With a top-end PC (although Warhead has supposedly benefited from an improved game engine, you'll still need a fairly beefy system) rest assured, developer Crytek has enhanced more than just the graphics engine.
Vehicles are more fun to drive, firefights are more intense and focused, and aliens do more than just float around you. More emphasis on the open-ended environments would have been welcome, but a more exciting (though shorter) campaign, a new multiplayer mode, and a whole bunch of new maps make Crysis Warhead an excellent expansion to one of last year's best shooters.
Crysis Warhead has good looks. As mentioned before, the game looks better than Crysis, and it runs better too. Our test machine that struggled a bit to run the original at high settings ran Warhead smoothly with the same settings. Yet as much as you may have heard about Crysis' technical prowess, you'll still be impressed when you feast your eyes on the swaying vegetation, surging water, and expressive animations. Outstanding graphics. Couldn't say more here.
We up the ante a little more by enabling DX10. Though we really wanted to push 4x AA here, we notice that current day graphics cards yet again run out of memory once they reach the highest resolutions, the result is HDD activity going up a lot affecting the framerate dramatically, disallowing an objective measurement of our time demo.
So 2x AA in combo with the gamers quality mode is what we test at, which looks sparkling to be honest, but a budget card will have it rough, really rough.
- Level Ambush
- Codepath DX10
- Anti-Aliasing 2x MSAA
- In game Quality mode Gamer
Of course if you disable AA to get better framerates, the overclock will kick in just as nicely, but again that's roughly 15~20% extra performance on the fly.
Fallout 3
You know, its been a decade since the last Fallout release, and a lot has happened since then. Fallout 3 takes place roughly two-hundred years after a nuclear war devastated the planet. While the series originally started in Southern California, this time around youll find yourself in a post-apocalyptic Washington D.C., better known as the Capital Wasteland. You are a resident of Vault 101, one of a series of fallout vaults built to protect its inhabitants from the harsh conditions in the wasteland. As the story goes, in Vault 101, nobody enters - and nobody leaves. Raised as a child in the vault, the game begins with you as a young lad learning to take your first steps and continues as you grow older (this portion of the game is used as both a training mission and to build an affinity with your character). It isnt until you wake up one day to find the vault in chaos - your father has somehow left and its up to you to follow him into the wasteland - where the story really begins.

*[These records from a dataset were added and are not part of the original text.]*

Relaxed structures: Fm-3m TiC(100) on P42/mnm MoO2(001)

5 cells of TiC(100) on 2 of MoO2(001), with [031] along [110]; the film is strained by +1.6% and +1.6% in the plane and −0.5% along its normal. The learned potential PET-MAD placed the film on the substrate, for up to three pairs of terminations. DFT then relaxed up to 6 Å on each side of the interface, with the rest of the substrate held and the rest of the film rigid, and the same atoms of each slab alone.

The interface (30 C, 18 Mo, 36 O and 30 Ti atoms), relaxed in r2SCAN+rVV10:
114
Lattice="4.912 4.912 0 -4.912 4.912 0 0 0 38.4" pbc="T T F"
O 1.306 1.305 7.358
O -1.305 3.607 7.35
O 3.607 3.607 7.35
O 1.306 6.217 7.358
Mo -0.002 4.91 7.603
Mo 4.91 4.91 7.603
Mo -2.457 7.364 8.711
Mo 2.455 7.364 8.711
O 1.086 3.823 8.753
O -1.088 5.999 8.758
O 3.824 5.999 8.758
O 1.086 8.735 8.753
O -1.377 3.534 10.039
O 3.535 3.535 10.039
Mo 0 4.91 10.046
O -3.534 6.287 10.04
O 1.378 6.287 10.04
Mo 0.001 9.822 10.046
Mo -2.455 7.365 11.274
Mo 2.457 7.365 11.274
O 1.057 3.852 11.452
O -1.061 5.97 11.453
O 3.851 5.97 11.453
O 1.057 8.764 11.452
Mo 0 0 12.861
O 1.382 1.382 12.861
O -1.382 3.53 12.861
O 3.53 3.53 12.861
Mo 0 4.912 12.861
O 1.382 6.294 12.861
O 1.092 3.824 14.143
O -1.09 6.014 14.125
O -1.083 1.097 14.165
O -3.829 3.836 14.176
Mo -2.448 7.374 14.24
Mo 2.441 7.38 14.246
Mo -0.005 0.03 15.397
Mo -0.002 4.926 15.378
O -3.501 6.27 15.542
O -1.34 8.459 15.509
O -1.403 3.582 15.565
O 1.343 6.318 15.555
Mo -2.486 2.512 16.748
O 1.073 3.789 16.695
O -1.082 6.026 16.69
O -1.07 1.083 16.792
Mo -2.328 7.301 16.76
O 0.982 8.817 17.058
O 1.367 1.646 18.28
O 3.198 3.884 18.303
Mo 4.731 5.039 18.349
O -1.324 3.009 18.381
Mo 0.402 3.615 18.518
O 0.259 5.378 18.564
C -0.196 0.411 20.273
C 0.808 3.42 20.414
Ti -3.044 6.301 20.427
Ti -1.318 2.465 20.52
Ti 2.82 4.332 20.488
C -2.181 4.428 20.517
C 1.797 6.415 20.521
C -1.148 7.297 20.534
Ti -0.177 5.476 20.556
Ti 0.835 8.27 20.645
C -1.134 2.429 22.602
Ti 0.81 3.403 22.646
C 2.779 4.387 22.598
C -0.156 5.366 22.645
C -3.136 6.366 22.596
C 0.803 8.341 22.645
Ti -0.164 0.48 22.668
Ti -2.133 4.417 22.672
Ti 1.807 6.336 22.672
Ti -1.169 7.345 22.675
C -0.169 0.474 24.758
Ti -1.148 2.436 24.791
C 0.82 3.417 24.771
C -2.131 4.397 24.773
Ti 2.782 4.395 24.79
Ti -0.163 5.375 24.793
Ti -3.118 6.369 24.786
C 1.805 6.364 24.774
C -1.153 7.344 24.778
Ti 0.82 8.325 24.797
Ti -0.164 0.47 26.926
C -1.146 2.432 26.932
Ti 0.818 3.417 26.926
Ti -2.129 4.399 26.926
C 2.784 4.396 26.932
C -0.164 5.379 26.932
C -3.111 6.361 26.932
Ti 1.8 6.364 26.926
Ti -1.147 7.347 26.926
C 0.819 8.326 26.932
C -0.166 0.468 29.072
Ti -1.146 2.435 29.059
C 0.817 3.415 29.072
C -2.131 4.397 29.072
Ti 2.783 4.399 29.059
Ti -0.164 5.382 29.059
Ti -3.111 6.364 29.059
C 1.799 6.362 29.072
C -1.148 7.344 29.072
Ti 0.818 8.329 29.059
Ti -0.165 0.469 31.132
Ti 0.817 3.416 31.132
Ti -2.13 4.399 31.132
Ti 1.8 6.364 31.132
Ti -1.147 7.346 31.132
C -1.147 2.433 31.226
C 2.782 4.397 31.226
C -0.165 5.38 31.226
C -3.112 6.362 31.226
C 0.818 8.327 31.226

The strained slab of Fm-3m TiC(100) alone (30 C and 30 Ti atoms), relaxed in r2SCAN+rVV10:
60
Lattice="4.912 4.912 0 -4.912 4.912 0 0 0 24" pbc="T T F"
C -0.116 0.794 6.631
C 0.866 3.741 6.631
C -2.081 4.724 6.631
C 1.848 6.689 6.631
C -1.099 7.671 6.631
Ti -1.099 2.759 6.716
Ti 2.831 4.724 6.716
Ti -0.116 5.706 6.716
Ti -3.063 6.689 6.716
Ti 0.866 8.654 6.716
Ti -0.116 0.795 8.792
C -1.099 2.759 8.775
Ti 0.866 3.742 8.792
Ti -2.081 4.724 8.792
C 2.831 4.724 8.775
C -0.116 5.706 8.775
C -3.063 6.689 8.775
Ti 1.849 6.689 8.792
Ti -1.098 7.671 8.792
C 0.866 8.653 8.775
C -0.116 0.794 10.918
Ti -1.098 2.759 10.93
C 0.867 3.741 10.918
C -2.081 4.724 10.918
Ti 2.832 4.724 10.93
Ti -0.116 5.706 10.93
Ti -3.063 6.689 10.93
C 1.849 6.688 10.918
C -1.098 7.671 10.918
Ti 0.867 8.654 10.93
Ti -0.116 0.795 13.072
C -1.097 2.757 13.079
Ti 0.867 3.743 13.072
Ti -2.08 4.725 13.072
C 2.832 4.722 13.079
C -0.115 5.704 13.079
C -3.062 6.687 13.079
Ti 1.849 6.69 13.072
Ti -1.098 7.672 13.072
C 0.867 8.652 13.079
C -0.117 0.793 15.219
Ti -1.098 2.76 15.205
C 0.865 3.74 15.219
C -2.082 4.723 15.219
Ti 2.832 4.725 15.205
Ti -0.115 5.707 15.205
Ti -3.062 6.69 15.205
C 1.848 6.687 15.219
C -1.1 7.67 15.219
Ti 0.867 8.654 15.205
Ti -0.116 0.795 17.278
Ti 0.866 3.742 17.278
Ti -2.081 4.724 17.278
Ti 1.849 6.689 17.278
Ti -1.099 7.671 17.278
C -1.099 2.758 17.372
C 2.831 4.723 17.372
C -0.116 5.705 17.372
C -3.063 6.688 17.372
C 0.866 8.653 17.372

Relaxed structures: C2H2O4

Hydrostatic pressure was applied to C2H2O4. The atoms and the lattice relaxed at each pressure.

C2H2O4 (P21/c), relaxed in r2SCAN+D3(BJ) (our DFT code) (doubtful):
{"group": "P2_1/c", "cell": {"a": 5.265, "b": 5.815, "c": 5.346, "beta": 116.75}, "sites": [["C", "4e", 0.1447, 0.5027, 0.4987], ["H", "4e", 0.4751, 0.6034, 0.3047], ["O", "4e", 0.1785, 0.608, 0.3182], ["O", "4e", 0.3381, 0.1105, 0.2059]]}

C2H2O4 (P21/c), relaxed in rVV10 (our DFT code):
{"group": "P2_1/c", "cell": {"a": 5.325, "b": 5.909, "c": 5.28, "beta": 116.14}, "sites": [["C", "4e", 0.1437, 0.5028, 0.4982], ["H", "4e", 0.477, 0.599, 0.2982], ["O", "4e", 0.1785, 0.604, 0.3117], ["O", "4e", 0.3363, 0.1064, 0.2125]]}

C2H2O4 (P21/c), relaxed in HSE06+D3(BJ) (our DFT code):
{"group": "P2_1/c", "cell": {"a": 5.261, "b": 6.058, "c": 5.398, "beta": 115.3}, "sites": [["C", "4e", 0.1453, 0.5029, 0.4995], ["H", "4e", 0.4817, 0.5992, 0.3071], ["O", "4e", 0.184, 0.6027, 0.3235], ["O", "4e", 0.3317, 0.1047, 0.202]]}

C2H2O4 (P21/c), relaxed in PBEsol+D3 (SIESTA):
{"group": "P2_1/c", "cell": {"a": 5.145, "b": 5.688, "c": 5.256, "beta": 117.31}, "sites": [["C", "4e", 0.1494, 0.0006, 0.9982], ["H", "4e", 0.4362, 0.6037, 0.3038], ["O", "4e", 0.1723, 0.6084, 0.3009], ["O", "4e", 0.3542, 0.1126, 0.208]]}

C2H2O4 (P21/c), at 1 GPa, relaxed in r2SCAN+D3(BJ) (our DFT code):
{"group": "P2_1/c", "cell": {"a": 5.245, "b": 5.706, "c": 5.236, "beta": 117.14}, "sites": [["C", "4e", 0.1447, 0.5022, 0.4983], ["H", "4e", 0.4708, 0.6028, 0.2986], ["O", "4e", 0.1759, 0.6072, 0.3111], ["O", "4e", 0.3412, 0.1106, 0.2119]]}

C2H2O4 (P21/c), at 1 GPa, relaxed in rVV10 (our DFT code):
{"group": "P2_1/c", "cell": {"a": 5.306, "b": 5.796, "c": 5.181, "beta": 116.47}, "sites": [["C", "4e", 0.1437, 0.5023, 0.4978], ["H", "4e", 0.4734, 0.5991, 0.293], ["O", "4e", 0.1765, 0.6037, 0.3056], ["O", "4e", 0.3388, 0.1072, 0.2176]]}

C2H2O4 (P21/c), at 1 GPa, relaxed in HSE06+D3(BJ) (our DFT code):
{"group": "P2_1/c", "cell": {"a": 5.242, "b": 5.887, "c": 5.251, "beta": 115.91}, "sites": [["C", "4e", 0.1453, 0.5026, 0.499], ["H", "4e", 0.4766, 0.5989, 0.2993], ["O", "4e", 0.1805, 0.6029, 0.3148], ["O", "4e", 0.3358, 0.1053, 0.2098]]}

C2H2O4 (P21/c), at 2 GPa, relaxed in r2SCAN+D3(BJ) (our DFT code):
{"group": "P2_1/c", "cell": {"a": 5.228, "b": 5.62, "c": 5.166, "beta": 117.43}, "sites": [["C", "4e", 0.1447, 0.5017, 0.498], ["H", "4e", 0.4675, 0.6028, 0.2949], ["O", "4e", 0.1741, 0.607, 0.3063], ["O", "4e", 0.3435, 0.1112, 0.2156]]}

C2H2O4 (P21/c), at 2 GPa, relaxed in rVV10 (our DFT code):
{"group": "P2_1/c", "cell": {"a": 5.288, "b": 5.706, "c": 5.118, "beta": 116.75}, "sites": [["C", "4e", 0.1437, 0.5017, 0.4975], ["H", "4e", 0.4702, 0.5994, 0.2897], ["O", "4e", 0.1749, 0.6035, 0.3011], ["O", "4e", 0.341, 0.1082, 0.2209]]}

C2H2O4 (P21/c), at 2 GPa, relaxed in HSE06+D3(BJ) (our DFT code):
{"group": "P2_1/c", "cell": {"a": 5.224, "b": 5.766, "c": 5.167, "beta": 116.32}, "sites": [["C", "4e", 0.1453, 0.5022, 0.4986], ["H", "4e", 0.4728, 0.5994, 0.295], ["O", "4e", 0.1783, 0.6034, 0.3094], ["O", "4e", 0.3387, 0.1064, 0.2141]]}

C2H2O4 (P21/c), at 3 GPa, relaxed in r2SCAN+D3(BJ) (our DFT code):
{"group": "P2_1/c", "cell": {"a": 5.213, "b": 5.55, "c": 5.114, "beta": 117.68}, "sites": [["C", "4e", 0.1448, 0.5013, 0.4977], ["H", "4e", 0.4647, 0.603, 0.2922], ["O", "4e", 0.1726, 0.607, 0.3026], ["O", "4e", 0.3454, 0.112, 0.2183]]}

C2H2O4 (P21/c), at 3 GPa, relaxed in rVV10 (our DFT code):
{"group": "P2_1/c", "cell": {"a": 5.272, "b": 5.632, "c": 5.071, "beta": 117.0}, "sites": [["C", "4e", 0.1437, 0.5013, 0.4972], ["H", "4e", 0.4677, 0.6, 0.2875], ["O", "4e", 0.1736, 0.6037, 0.2978], ["O", "4e", 0.3427, 0.1094, 0.2231]]}

C2H2O4 (P21/c), at 3 GPa, relaxed in HSE06+D3(BJ) (our DFT code):
{"group": "P2_1/c", "cell": {"a": 5.208, "b": 5.67, "c": 5.113, "beta": 116.72}, "sites": [["C", "4e", 0.1453, 0.5018, 0.4983], ["H", "4e", 0.4695, 0.6, 0.2921], ["O", "4e", 0.1762, 0.6038, 0.3053], ["O", "4e", 0.3411, 0.1076, 0.2169]]}

C2H2O4 (P21/c), at 4 GPa, relaxed in r2SCAN+D3(BJ) (our DFT code) (doubtful):
{"group": "P2_1/c", "cell": {"a": 5.199, "b": 5.489, "c": 5.072, "beta": 117.89}, "sites": [["C", "4e", 0.1448, 0.5008, 0.4975], ["H", "4e", 0.4622, 0.6033, 0.29], ["O", "4e", 0.1714, 0.607, 0.2997], ["O", "4e", 0.3471, 0.1129, 0.2204]]}

C2H2O4 (P21/c), at 4 GPa, relaxed in rVV10 (our DFT code):
{"group": "P2_1/c", "cell": {"a": 5.258, "b": 5.57, "c": 5.034, "beta": 117.23}, "sites": [["C", "4e", 0.1438, 0.5008, 0.497], ["H", "4e", 0.4653, 0.6005, 0.2856], ["O", "4e", 0.1724, 0.604, 0.2951], ["O", "4e", 0.3443, 0.1105, 0.2249]]}

C2H2O4 (P21/c), at 4 GPa, relaxed in HSE06+D3(BJ) (our DFT code):
{"group": "P2_1/c", "cell": {"a": 5.195, "b": 5.591, "c": 5.068, "beta": 116.99}, "sites": [["C", "4e", 0.1453, 0.5015, 0.498], ["H", "4e", 0.467, 0.6007, 0.29], ["O", "4e", 0.1748, 0.6044, 0.3022], ["O", "4e", 0.3429, 0.1089, 0.219]]}

C2H2O4 (P21/c), at 4 GPa, relaxed in PBEsol+D3 (SIESTA):
{"group": "P2_1/c", "cell": {"a": 5.117, "b": 5.393, "c": 5.051, "beta": 118.49}, "sites": [["C", "4e", 0.1487, 0.0024, 0.9975], ["H", "4e", 0.4279, 0.6026, 0.2902], ["O", "4e", 0.1649, 0.6067, 0.2856], ["O", "4e", 0.3611, 0.1146, 0.2214]]}

Relaxed structures: P21/c Pb2O3(100) on Pnma CaTiO3(001)

1 cell of Pb2O3(100) on 1 of CaTiO3(001), with [010] along [100]; the film is strained by −2.6% and −3.8% in the plane and +3.6% along its normal. The learned potential PET-MAD placed the film on the substrate, for up to three pairs of terminations. DFT then relaxed up to 6 Å on each side of the interface, with the rest of the substrate held and the rest of the film rigid, and the same atoms of each slab alone.

The interface (14 Ca, 90 O, 32 Pb and 14 Ti atoms), relaxed in r2SCAN+rVV10:
150
Lattice="5.4441 0 0 0 7.62 0 0 0 60.48" pbc="T T F"
O 1.772 0.066 6.865
O 1.772 3.748 6.865
O 5.259 5.718 7.339
Ca 2.885 5.718 7.565
Ca 2.925 1.909 7.776
O 5.277 1.907 7.803
Ti 0.283 3.86 7.792
Ti 0.284 7.574 7.791
O 3.809 4.017 8.873
O 3.809 7.417 8.873
O 1.05 4.062 9.421
O 1.051 7.368 9.418
O 2.573 1.905 10.051
Ti 2.793 0.005 10.426
Ti 2.794 3.811 10.428
Ca 5.234 5.717 10.444
Ca 0.244 1.906 10.501
O 2.837 5.715 10.841
O 4.298 0.312 11.575
O 4.297 3.498 11.576
O 1.579 0.304 12.012
O 1.579 3.506 12.012
O 0.099 5.715 12.726
Ti 0 0 13.134
Ca 2.947 1.905 13.09
Ti 0 3.81 13.134
Ca 2.497 5.715 13.178
O 5.345 1.905 13.542
O 3.865 4.114 14.256
O 3.865 7.316 14.256
O 1.143 4.114 14.693
O 1.143 7.316 14.693
O 2.623 1.905 15.407
Ti 2.722 0 15.815
Ti 2.722 3.81 15.815
Ca 5.219 5.715 15.771
Ca 0.225 1.905 15.859
O 2.821 5.715 16.223
O 4.302 0.304 16.937
O 4.302 3.506 16.937
O 1.579 0.304 17.375
O 1.579 3.506 17.375
O 0.099 5.715 18.088
Ti 0 0 18.497
Ca 2.947 1.905 18.453
Ti 0 3.81 18.497
Ca 2.497 5.715 18.54
O 5.345 1.905 18.905
O 3.883 4.129 19.579
O 3.888 7.308 19.602
O 1.18 4.107 20.073
O 1.175 7.324 20.091
O 2.644 1.897 20.79
Ca 0.294 1.888 21.128
Ca 5.2 5.708 21.061
Ti 2.687 3.815 21.223
Ti 2.695 7.605 21.228
O 2.89 5.718 21.62
O 4.487 0.228 22.131
O 4.492 3.56 22.066
O 1.747 3.571 22.818
O 1.771 0.236 22.87
Ti 5.291 3.76 23.644
O 0.235 5.708 23.617
Ti 5.325 0.026 23.686
Ca 2.535 5.785 24.08
O 0.202 1.922 24.176
Ca 2.599 1.943 24.398
O 3.855 3.946 24.679
O 3.948 7.525 24.83
O 1.5 6.132 26.531
O 2.766 2.12 26.701
Pb 4.798 5.322 26.708
Pb 4.923 1.41 26.767
O 0.228 3.541 28.003
O 4.084 7.268 28.045
Pb 2.122 6.521 28.517
Pb 2.127 2.704 28.591
O 1.076 0.786 28.847
O 3.185 4.609 28.772
O 3.85 2.043 29.803
O 0.462 5.845 29.822
Pb 4.881 3.936 30.034
Pb 4.826 0.096 30.069
O 1.35 3.153 30.644
O 2.911 6.959 30.636
O 0.079 0.539 31.987
O 4.207 4.347 31.987
Pb 2.235 1.212 32.094
Pb 2.05 5.017 32.092
Pb 4.774 2.685 33.754
Pb 4.954 6.49 33.753
O 1.488 3.351 33.859
O 2.798 7.161 33.856
O 0.241 0.687 35.182
O 4.044 4.495 35.184
Pb 2.159 3.688 35.837
Pb 2.124 7.497 35.834
O 3.163 1.78 36.026
O 1.12 5.589 36.029
O 0.441 3.038 37.029
O 3.842 6.85 37.029
Pb 4.88 1.131 37.22
Pb 4.847 4.941 37.222
O 1.32 0.319 37.874
O 2.963 4.13 37.875
O 4.207 1.465 39.198
O 0.079 5.276 39.198
Pb 2.05 2.135 39.303
Pb 2.235 5.949 39.306
Pb 4.954 3.608 40.964
Pb 4.774 7.423 40.965
O 1.488 0.469 41.07
O 2.798 4.279 41.068
O 4.044 1.613 42.396
O 0.241 5.425 42.393
Pb 2.159 0.805 43.048
Pb 2.124 4.614 43.046
O 1.12 2.707 43.24
O 3.163 6.517 43.237
O 0.441 0.155 44.241
O 3.842 3.967 44.24
Pb 4.847 2.058 44.434
Pb 4.88 5.869 44.431
O 2.963 1.248 45.086
O 1.32 5.057 45.085
O 0.079 2.394 46.409
O 4.207 6.202 46.41
Pb 2.235 3.067 46.517
Pb 2.05 6.872 46.515
Pb 4.954 0.725 48.176
Pb 4.774 4.54 48.176
O 2.798 1.396 48.279
O 1.488 5.206 48.281
O 0.196 2.58 49.663
O 4.089 6.389 49.662
Pb 2.12 1.834 50.231
Pb 2.166 5.644 50.233
O 3.185 3.722 50.356
O 1.102 7.532 50.359
O 3.748 1.112 51.507
O 0.539 4.924 51.51
Pb 4.841 3.031 51.694
Pb 4.89 6.843 51.694
O 1.37 2.337 52.316
O 2.92 6.145 52.318
O 4.006 3.481 53.495
O 0.281 7.295 53.497
Pb 2.251 0.61 53.606
Pb 2.038 4.417 53.609

The strained slab of P21/c Pb2O3(100) alone (48 O and 32 Pb atoms), relaxed in r2SCAN+rVV10:
80
Lattice="5.4441 0 0 0 7.62 0 0 0 40.32" pbc="T T F"
Pb 5.009 1.324 6.713
Pb 4.753 5.135 6.713
O 3.032 2.245 6.816
O 1.286 6.057 6.817
O 0.21 3.41 7.988
O 4.108 7.22 7.989
Pb 2.185 2.713 8.602
Pb 2.133 6.524 8.604
O 1.032 0.822 8.771
O 3.285 4.631 8.772
O 3.846 2.026 9.932
O 0.471 5.835 9.932
Pb 4.853 0.101 10.069
Pb 4.908 3.911 10.067
O 1.399 3.171 10.626
O 2.918 6.982 10.626
O 0.094 0.538 12.014
O 4.222 4.346 12.014
Pb 2.251 1.211 12.122
Pb 2.066 5.016 12.12
Pb 4.789 2.684 13.781
Pb 4.97 6.489 13.78
O 1.504 3.35 13.886
O 2.814 7.16 13.884
O 0.257 0.686 15.209
O 4.06 4.494 15.212
Pb 2.175 3.686 15.864
Pb 2.14 7.496 15.862
O 3.179 1.778 16.053
O 1.135 5.588 16.056
O 0.457 3.037 17.057
O 3.858 6.848 17.056
Pb 4.896 1.13 17.247
Pb 4.863 4.94 17.25
O 1.335 0.318 17.901
O 2.979 4.129 17.902
O 4.222 1.464 19.226
O 0.094 5.275 19.226
Pb 2.066 2.133 19.331
Pb 2.251 5.948 19.333
Pb 4.97 3.606 20.992
Pb 4.789 7.421 20.992
O 1.504 0.467 21.097
O 2.814 4.277 21.095
O 4.06 1.612 22.423
O 0.257 5.423 22.421
Pb 2.175 0.804 23.076
Pb 2.14 4.613 23.073
O 1.135 2.705 23.268
O 3.179 6.516 23.264
O 0.457 0.154 24.268
O 3.858 3.966 24.267
Pb 4.863 2.057 24.461
Pb 4.896 5.867 24.459
O 2.979 1.246 25.114
O 1.335 5.056 25.113
O 0.094 2.393 26.437
O 4.222 6.201 26.437
Pb 2.251 3.066 26.544
Pb 2.066 6.871 26.542
Pb 4.97 0.724 28.203
Pb 4.789 4.539 28.204
O 2.814 1.395 28.307
O 1.504 5.205 28.309
O 0.211 2.579 29.69
O 4.105 6.388 29.69
Pb 2.135 1.833 30.258
Pb 2.182 5.643 30.261
O 3.201 3.721 30.383
O 1.117 7.53 30.386
O 3.764 1.111 31.534
O 0.554 4.923 31.537
Pb 4.857 3.03 31.721
Pb 4.905 6.842 31.722
O 1.385 2.336 32.343
O 2.935 6.144 32.346
O 4.022 3.479 33.523
O 0.296 7.294 33.525
Pb 2.267 0.609 33.634
Pb 2.054 4.416 33.636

Fallout 3 is an immersive, graphically stunning title with that awesome movie feel. Easily one of the best games of 2008, a must buy Gurus... a must buy.
Image quality
- 8x AA
- HDR enabled
- Detail level: Ultra
Fallout 3 is again a title that really digs this overclock. Sure at 2560x1600 we are flat-out GPU and Video memory limited, but again at say 1600x1200 we see a ~17% performance increase.